Consider William J. Sullivan, whom we've met before. (See post 178.) He was the retiring Connecticut chief justice who delayed the release of an opinion because he thought it would help the political career of one of his buddies, a fellow state Supreme Court justice with ambitions to succeed Sullivan in the center chair. Sullivan lied to the general assembly, although his lie was one of omission rather than commission. Sullivan's admitted purpose was to prevent the general assembly from making a fully-informed decision in the fulfillment of its constitutional duties. (See post 178.)

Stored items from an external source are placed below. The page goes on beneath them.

Computed values

tetradymite-type Sb2SeTe2, +3% (0001) biaxial strain, out-of-plane dimension fixed; PBE+D3(BJ); avg. NN distance rNN 3.024 angstrom; shortest center-to-vertex distance in the Sb coordination polyhedron 3.021 angstrom; maximum distance from Sb to its first-shell neighbors 3.037 angstrom
WMo3Se8 in Pmm2, +3.6% shear deformation between [100] and [010]; PBE+D3(BJ); avg. NN distance rNN 2.525 angstrom; shortest center-to-vertex distance in the W coordination polyhedron 2.527 angstrom; maximum distance from W to its first-shell neighbors 2.534 angstrom
LaTeCl in P4/nmm, -3.6% uniaxial strain along [110], other dimensions held; DFT (r2SCAN); avg. NN distance rNN 3.089 angstrom; shortest center-to-vertex distance in the Cl coordination polyhedron 3.000 angstrom; maximum distance from Cl to its first-shell neighbors 3.223 angstrom
BaAl2SnO6 in I-42m, lattice fixed to that of SrAl2SnO6; DFT (r2SCAN); avg. NN distance rNN 1.984 angstrom; Ba-site bond length averaged over the 20 nearest neighbours 2.892 angstrom
In3AlAs4 in Amm2, lattice fixed to that of In3AlSb4; DFT (PBE); avg. NN distance rNN 2.767 angstrom; As-site bond length averaged over the 4 nearest neighbours 2.830 angstrom
GaAlAs2 in P3m1, -2.4% (0001) biaxial strain, out-of-plane dimension fixed; DFT (PBEsol); avg. NN distance rNN 2.417 angstrom; shortest center-to-vertex distance in the Ga coordination polyhedron 2.421 angstrom; maximum distance from Ga to its first-shell neighbors 2.444 angstrom
wurtzite CdSe in P63mc, +1.6% biaxial strain in the (0001) plane, other dimensions held; DFT (PBEsol); avg. NN distance rNN 2.665 angstrom; shortest center-to-vertex distance in the Se coordination polyhedron 2.665 angstrom; maximum distance from Se to its first-shell neighbors 2.666 angstrom
V2MoReSeS7, sheet; DFT (PBEsol); avg. NN distance rNN 2.346 angstrom; distance between the outermost atomic planes 3.287 angstrom; a-axis lattice constant 3.121 angstrom; unit-cell edge length b 10.81 angstrom; V-site bond length averaged over the 6 nearest neighbours 2.329 angstrom
Mo2SSe3 in P3m1, +2% (0001) biaxial strain, out-of-plane dimension fixed; r2SCAN+D3(BJ); avg. NN distance rNN 2.502 angstrom; shortest center-to-vertex distance in the S coordination polyhedron 2.434 angstrom; maximum distance from S to its first-shell neighbors 2.434 angstrom
ScCl3 in R-3, +4.5% biaxial strain in the (0001) plane, other dimensions held; PBE+D3(BJ); avg. NN distance rNN 2.516 angstrom; shortest center-to-vertex distance in the Sc coordination polyhedron 2.516 angstrom; maximum distance from Sc to its first-shell neighbors 2.518 angstrom
FeCoNi in Amm2, +3% (001) biaxial strain, out-of-plane dimension fixed; DFT (PBEsol); avg. NN distance rNN 2.480 angstrom; shortest center-to-vertex distance in the Ni coordination polyhedron 2.471 angstrom; maximum distance from Ni to its first-shell neighbors 2.539 angstrom
NiAl in P4/mmm, lattice fixed to that of TiAl; DFT (PBE); avg. NN distance rNN 2.825 angstrom; Ni-site bond length averaged over the 12 nearest neighbours 2.842 angstrom
Ge4SSeTe2, free-standing 2D crystal, biaxially strained in plane by +3%; rev-vdW-DF2; avg. NN distance rNN 2.595 angstrom; distance between the outermost atomic planes 8.705 angstrom; shortest center-to-vertex distance in the Ge coordination polyhedron 2.407 angstrom; maximum distance from Ge to its first-shell neighbors 2.774 angstrom
Sb4As3I3 in Cm, +4.5% uniaxial deformation along [001], cell otherwise fixed; PBE+D3(BJ); avg. NN distance rNN 2.870 angstrom; shortest center-to-vertex distance in the I coordination polyhedron 3.086 angstrom; maximum distance from I to its first-shell neighbors 3.819 angstrom
Fe2Co3Pt3 in P-4m2, on the lattice of Fe2Co3Ni3; DFT (PBEsol); avg. NN distance rNN 2.428 angstrom; Pt-site bond length averaged over the 12 nearest neighbours 2.483 angstrom
CaTiO3 in P4mm, lattice fixed to that of PbTiO3; DFT (PBEsol); avg. NN distance rNN 1.976 angstrom; Ca-site bond length averaged over the 8 nearest neighbours 2.602 angstrom
GaAl2As3 in P3m1, +1.6% uniaxial deformation along [1-100], cell otherwise fixed; DFT (PBEsol); avg. NN distance rNN 2.465 angstrom; shortest center-to-vertex distance in the As coordination polyhedron 2.462 angstrom; maximum distance from As to its first-shell neighbors 2.482 angstrom
Al4B4N4As3P in P-6m2, +4.5% biaxial strain in the (0001) plane, other dimensions held; PBE+D3(BJ); avg. NN distance rNN 1.932 angstrom; shortest center-to-vertex distance in the As coordination polyhedron 1.949 angstrom; maximum distance from As to its first-shell neighbors 1.975 angstrom
ScCo4Si in P-6m2, lattice fixed to that of YCo4Si; DFT (PBE); avg. NN distance rNN 2.456 angstrom; Sc-site bond length averaged over the 18 nearest neighbours 3.065 angstrom
Sb2SiO5 in Imm2, lattice fixed to that of Sb2CO5; PBE+D3(BJ); avg. NN distance rNN 1.842 angstrom; Si-site bond length averaged over the 3 nearest neighbours 1.542 angstrom
Pd4GeTi in P-6m2, lattice fixed to that of Pd4GeSn; DFT (PBEsol); avg. NN distance rNN 2.597 angstrom; Ti-site bond length averaged over the 11 nearest neighbours 2.770 angstrom
Cd2PbGeO6 in R3, on the lattice of Cd2SnGeO6; DFT (PBEsol); avg. NN distance rNN 1.964 angstrom; Pb-site bond length averaged over the 6 nearest neighbours 2.139 angstrom
Pb2ZrSnSe6 in Cm, +2.25% shear deformation between [100] and [010]; DFT (r2SCAN); avg. NN distance rNN 2.595 angstrom; shortest center-to-vertex distance in the Sn coordination polyhedron 2.479 angstrom; maximum distance from Sn to its first-shell neighbors 2.634 angstrom
MnFeNi2 in Imm2, +1% (100) biaxial strain, out-of-plane dimension fixed; DFT (PBEsol); avg. NN distance rNN 2.466 angstrom; shortest center-to-vertex distance in the Mn coordination polyhedron 2.453 angstrom; maximum distance from Mn to its first-shell neighbors 2.523 angstrom
ZrHf2SSe5 in P3m1, +1% uniaxial deformation along [0001], cell otherwise fixed; r2SCAN+rVV10; avg. NN distance rNN 2.649 angstrom; shortest center-to-vertex distance in the Se coordination polyhedron 2.668 angstrom; maximum distance from Se to its first-shell neighbors 2.683 angstrom
ZrTi2N3 in P-3m1, +1.5% uniaxial deformation along [0001], cell otherwise fixed; DFT (PBE); avg. NN distance rNN 2.178 angstrom; shortest center-to-vertex distance in the N coordination polyhedron 2.158 angstrom; maximum distance from N to its first-shell neighbors 2.272 angstrom
In2PSb in P4/mmm, on the lattice of In2AsSb; DFT (PBEsol); avg. NN distance rNN 2.922 angstrom; P-site bond length averaged over the 6 nearest neighbours 2.931 angstrom
InSbSeTe2, free-standing 2D crystal; DFT (PBE); avg. NN distance rNN 2.949 angstrom; distance between the outermost atomic planes 6.829 angstrom; a-axis lattice constant 4.226 angstrom; In-site bond length averaged over the 6 nearest neighbours 2.949 angstrom
BiSbSeTe2 in P1, +4.5% shear deformation between [100] and [001]; r2SCAN+D3(BJ); avg. NN distance rNN 2.918 angstrom; shortest center-to-vertex distance in the Te coordination polyhedron 2.922 angstrom; maximum distance from Te to its first-shell neighbors 3.187 angstrom
HfTiVN3 in P3m1, +1.6% (11-20) biaxial strain, out-of-plane dimension fixed; DFT (PBE) (remark: doubtful); avg. NN distance rNN 2.157 angstrom; shortest center-to-vertex distance in the V coordination polyhedron 2.121 angstrom; maximum distance from V to its first-shell neighbors 2.180 angstrom
InN, -2.25% (11-20) biaxial strain, out-of-plane dimension fixed; DFT (PBEsol); avg. NN distance rNN 2.125 angstrom; shortest center-to-vertex distance in the In coordination polyhedron 2.125 angstrom; maximum distance from In to its first-shell neighbors 2.133 angstrom
PtIrGeSi in P4mm, lattice fixed to that of PtNiGeSi; DFT (PBEsol); avg. NN distance rNN 2.388 angstrom; Ir-site bond length averaged over the 6 nearest neighbours 2.477 angstrom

Simulation summary

| formula | symmetry | system | expt. | theory | remark | total magnetic moment per atom [μ_B/atom] |
|---|---|---|---|---|---|---|
| ScMnCo | Imma, no. 74 | +1.12% shear deformation between [010] and [001] | - | DFT (PBEsol) | not the ground state | 0.39 |
| Cd$_3$Pr | R$\bar{3}$m, no. 166 | biaxially strained by +2% in the (0001) plane, cell otherwise fixed | - | DFT-LDA | - | 0.00 |
| Li$_2$Mn$_3$GaO$_8$ | R$\bar{3}$m, no. 166 | at p = 8 GPa | - | r2SCAN meta-GGA | - | 0.57 |
| TaMnRuAl | F$\bar{4}$3m, no. 216 | biaxially strained by -1.5% in the (001) plane | - | DFT (PBE) | - | 0.24 |
| EuZnTe$_2$ | R$\bar{3}$m, no. 166 | - | - | DFT (PBE) | - | 1.73 |
| CeTe$_3$ | - | two-dimensional crystal, ε$_{biax}$ = -1% in plane | - | DFT-LDA | doubtful | 0.17 |
| CoCu | C2/m, no. 12 | - | - | DFT (PBE) | - | 0.82 |
| Cu2HgSiO4 | P-3m1 | - | - | RPBE | doubtful: the run may have ended in a false, metastable or unconverged electronic or spin state | 0.00 |
| MnFeSe2 | P-4m2 | - | - | DFT (PBE) | - | 0.78 |
| SrCo$_4$InO$_7$ | Cmc2$_1$, no. 36 | - | - | r2SCAN meta-GGA | - | 0.06 |
| VO$_2$ | I4$_1$/amd, no. 141 | - | - | WC | - | 0.33 |
| Na$_2$FeP$_2$O$_7$ | P$\bar{4}$2$_1$m, no. 113 | - | - | r2SCAN meta-GGA | - | 0.00 |
| Rb$_2$K$_2$Mn$_3$O$_6$ | C2/m, no. 12 | - | - | r2SCAN meta-GGA | - | 0.85 |
| CdSn$_3$Cu$_2$O$_6$ | P4mm, no. 99 | - | - | HSE06 hybrid DFT | - | 0.07 |
| CaMnO$_3$ | Pm$\bar{3}$m, no. 221 | at p = 7.5 GPa | - | mBJ | - | 0.00 |
| SrMnGaF$_7$ | C2, no. 5 | - | - | PBE+U | - | 0.00 |
| cubic TbH$_2$ | - | - | - | LAK | not the ground state | 2.04 |
| MoW$_6$Co | P$\bar{6}$m2, no. 187 | - | - | DFT (PBEsol) | - | 0.09 |
| ordered Na$_{0.5}$Li$_{0.5}$CrO$_2$ | P2, no. 3 | - | - | r2SCAN meta-GGA | - | 0.00 |
| VSn$_2$S$_6$ | P$\bar{3}$m1, no. 164 | - | - | DFT-LDA | - | 0.11 |
| MnCu$_3$ | Cmmm, no. 65 | -1.5% [010] uniaxial strain | - | DFT (PBE) | not the ground state | 0.91 |
| RuNi2Cu2 | C2/m | +3% biaxial strain in the (100) plane | - | DFT-LDA | - | 0.13 |
| TaFe$_2$ | Fd$\bar{3}$m, no. 227 | - | - | DFT (PBE) | - | 0.77 |
| rock-salt GdN | - | biaxially strained by -0.5% in the (110) plane | unstrained GdN (Fm-3m): saturation moment per atom 3.3 μB (0 K) | DFT (PBE) | - | 3.50 |
| MnSb2F12 | - | sheet, +1.5% uniaxial strain in its plane, at right angles to a shortest lattice vector, other dimensions held | - | DFT (PBEsol) | - | 0.33 |
| Mn$_2$FePd$_9$ | P4/mmm, no. 123 | - | - | DFT (PBE) | - | 1.13 |
| Ca$_2$Fe$_2$PbO$_7$ | Cmc2$_1$, no. 36 | - | - | PBE+U | - | 0.00 |
| VZn$_2$Ge | P4/mmm, no. 123 | constrained to the HfZn$_2$Ge lattice | - | r2SCAN meta-GGA | - | 0.54 |
| MnCl$_2$ | P$\bar{3}$m1, no. 164 | - | - | r²SCAN+rVV10 | not the ground state | 1.67 |
| Fe$_6$PtCo | P4/mmm, no. 123 | biaxially strained by +1.5% in the (110) plane | - | DFT (PBEsol) | - | 2.26 |
| VNiP | Pnma, no. 62 | - | - | DFT (PBE) | - | 0.00 |
| V$_2$RuFe | P4/mmm, no. 123 | - | - | DFT (PBE) | - | 0.31 |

Crystal, Space group, Case, Functional, Remark, Result
Ca₂RhPt₃, R3̄m, "[11̄00], [0001] shear strain component = +2.25%", r²SCAN, -, wavenumber of the lowest-lying optical phonon at the Brillouin zone centre (negative if imaginary) 79.20 cm^-1
ordered AlP₀.₈Sb₀.₂, I4̄, -, HISS, -, mean atomic volume 22 Å3/atom
CdTiSeO6, P312, -, PBEsol, without LO-TO splitting, highest optical phonon frequency at Γ 681 cm^-1
ordered In₀.₅Ga₀.₅N, I4̄2d, -0.5% biaxial strain parallel to (001), PBEsol on HSE06 bands + spin-orbit coupling, -, "isotropic average of the electron mobility at T = 300 K 2131 cm2/V·s; directionally averaged electron mobility in the plane of the applied strain at T = 300 K 2183 cm2/V·s; μ_e,⊥(300 K) along the strain-plane normal 2028 cm2/V·s; hole mobility at 300 K averaged over x, y and z 62.27 cm2/V·s; average hole drift mobility in the plane of strain at 300 K 61.16 cm2/V·s; 300 K hole mobility in the direction normal to the strained plane 64.49 cm2/V·s"
Pd₇Zn, Fm3̄m, in the Au₇Zn lattice, r²SCAN, -, computed bandgap 0.0 eV
CsAgCdO₂, C2/m, -, r²SCAN, doubtful, hole effective mass m_h* harmonically averaged over directions 1.556 m_0
SbInS₃, P2₁/m, -, HSE03, -, computed bandgap 1.2 eV
ThSi2-type yttrium disilicide, -, +3% uniaxial strain parallel to [100], PBEsol, -, "D(E) averaged from about 0.2 eV below to about 0.2 eV above E_F 0.413 states/eV per atom; energy difference ΔE with respect to the unstrained lattice 2.780 meV/atom; σ (uniaxial, tension positive) 1.867 GPa"
ordered In₀.₅Ga₀.₅Te₀.₂₅Se₀.₅S₀.₂₅, Cm, -, r2SCAN+D3(BJ), -, mass per unit volume 5.118 g cm⁻³; nearest-neighbor distance averaged over all atoms 2.492 Å; a-axis length 16.93 Å; b 3.916 Å; cell parameter along the c axis 6.794 Å; lattice angle β of the conventional cell 98.39 °
RhAg4, I4/m, -1.2% uniaxial strain along [001], HSE06, without LO-TO splitting, highest optical phonon frequency at Γ 167 cm^-1
Zr₂Zn₂Sn, Cmmm, -, LDA, doubtful: it includes the strain energy of another functional's geometry, ΔE_f -0.4 eV/atom
TaRhPtPd, I4̄m2, -, r²SCAN, -, resistivity ρ at 300 K 15 micro-ohm cm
Compound, Space group, Case, Method, Remark, Result, measured
As3Sb3Se4Te5, -, sheet, r2SCAN+rVV10, doubtful, ionization energy 4.8 eV, -
HfSn3O8, "P2/m, #10", "Bi_Sn (site 2 of 2), 1 in 6", DFT (PBEsol), -, substitution energy 2.7 eV, -
InGaAl2P4, Cm, "(010) surface, 3.9 Å film", LAK, doubtful: it includes the strain energy of another functional's geometry, surface energy 0.7 J/m2, -
wurtzite BP, -, "Ga_B, 1 in 18", HSE06@PBE, -, calculated widest gap near the Fermi level 1.731 eV; calculated gap between filled and empty levels 1.731 eV, undoped BP (F-43m): band gap 2.1 eV
Ta2ZnS4, "P-3m1, #164", "Ni_Zn, 1 in 4", PBE+D3(BJ), -, substitution energy -0.4 eV, -
PdIr3Si8, "Cmmm, #65", -, MACE-MPA-0 (machine-learned potential), -, formation energy -0.4 eV/atom, -
Pt2Mo-type VNi2, "Immm, #71", "(010) face, 8.9 Å film", DFT (LDA), -, density of states within about 0.2 eV of the Fermi level 1.203 states/eV per atom, -
GeSb2Se4, R3m, "sheet, 1 layer", vdW-DF-cx, -, cleavage energy 0.4 J/m2, -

At the HSE06 level, a Ge vacancy (V(Ge)) in rutile GeO2 in P42/mnm, No. 136 (charge -3, spin 1/2, about C1 symmetry, nucleus: Ge with 6 O at 1.74 to 1.97 Å, 1.91 Å from the atom with the most spin) (remark: the isotropic part lacks core polarization) shows a ⁷³Ge principal hyperfine coupling constant of smallest magnitude of 9.81 MHz, a ⁷³Ge principal hyperfine coupling constant of intermediate magnitude of 10.1 MHz and a largest-magnitude principal value of the ⁷³Ge hyperfine tensor of 11.0 MHz.

According to HSE06, a Ge self-interstitial (Ge(i)) in diamond-cubic Ge in Fd-3m, No. 227 (at the measured lattice, charge +1, spin 1/2, about Cs symmetry, nucleus: Ge with 4 Ge at 2.44 to 2.45 Å, 5.68 Å from the atom with the most spin, mean of 2 alike) (remark: this charge is never the stable one; the isotropic part lacks core polarization) has a ⁷³Ge principal hyperfine coupling constant of smallest magnitude of -9.86 MHz, a ⁷³Ge principal hyperfine coupling constant of intermediate magnitude of -9.97 MHz and a largest-magnitude principal value of the ⁷³Ge hyperfine tensor of -13.9 MHz.

According to HSE06, a Ge vacancy (V(Ge)) in zinc-blende Si0.5Ge0.5 (an ordered alloy, charge -1, spin 1/2, about Cs symmetry, nucleus: Ge with 4 Si at 2.40 to 2.42 Å, 6.26 Å from the atom with the most spin) (remark: a lower, rearranged state exists; the state is in doubt; the ground state is unsure; the isotropic part lacks core polarization) has a ⁷³Ge principal hyperfine coupling constant of smallest magnitude of -2.32 MHz, a ⁷³Ge principal hyperfine coupling constant of intermediate magnitude of -2.44 MHz and a largest-magnitude principal value of the ⁷³Ge hyperfine tensor of -5.08 MHz.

Why did Sullivan want to hide the opinion from the general assembly? Because the opinion was an outrageous encroachment on the authority of the general assembly. Sullivan was exhibiting what prosecutors call consciousness of guilt - a concept neatly explained by this Connecticut jury instruction.
One of Sullivan's colleagues on the court was naive enough to believe that supreme court justices are bound by ethical rules. He filed a complaint. Last week the Connecticut Judicial Review Council did its best to rid that justice of his last lingering shreds of idealism. Hilariously enough, it acquitted Sullivan of the charge of bringing the court into disrepute, despite many months of headlines detailing the extent to which personal relationships and empire-building dominate the administration of justice.
In fact, one district judge on the council voted to acquit on all charges because she liked and admired the guy - and didn't see anything wrong about letting the world know the purely personal basis for her exercise of judgment. "If I didn't like him, I wouldn't have any problem throwing the book at him," this judge didn't say, but might as well have.
But the Council did vote that Sullivan should be suspended for 15 days - even though Sullivan no longer holds any position from which he could be suspended.
But that's a veritable life in prison compared to the "punishment" meted out to Washington's Supreme Court Justice Richard Sanders. An AP dispatch run in the Vancouver (Wash.) Columbian News last month gave the bare bones:
That doesn't quite give the full flavor of it. The Washington Supreme Court was faced with a constitutional challenge to Washington's sexually violent predator act - a statute that permitted state authorities to keep certain sexually violent offenders locked up after the expiration of their sentences. Under U.S. Supreme Court precedent, the key constitutional issue was whether the incarcerated men had difficulty - a lot of difficulty, but not insurmountable difficulty, you see? - controlling the impulse to sexually humiliate and violently abuse women.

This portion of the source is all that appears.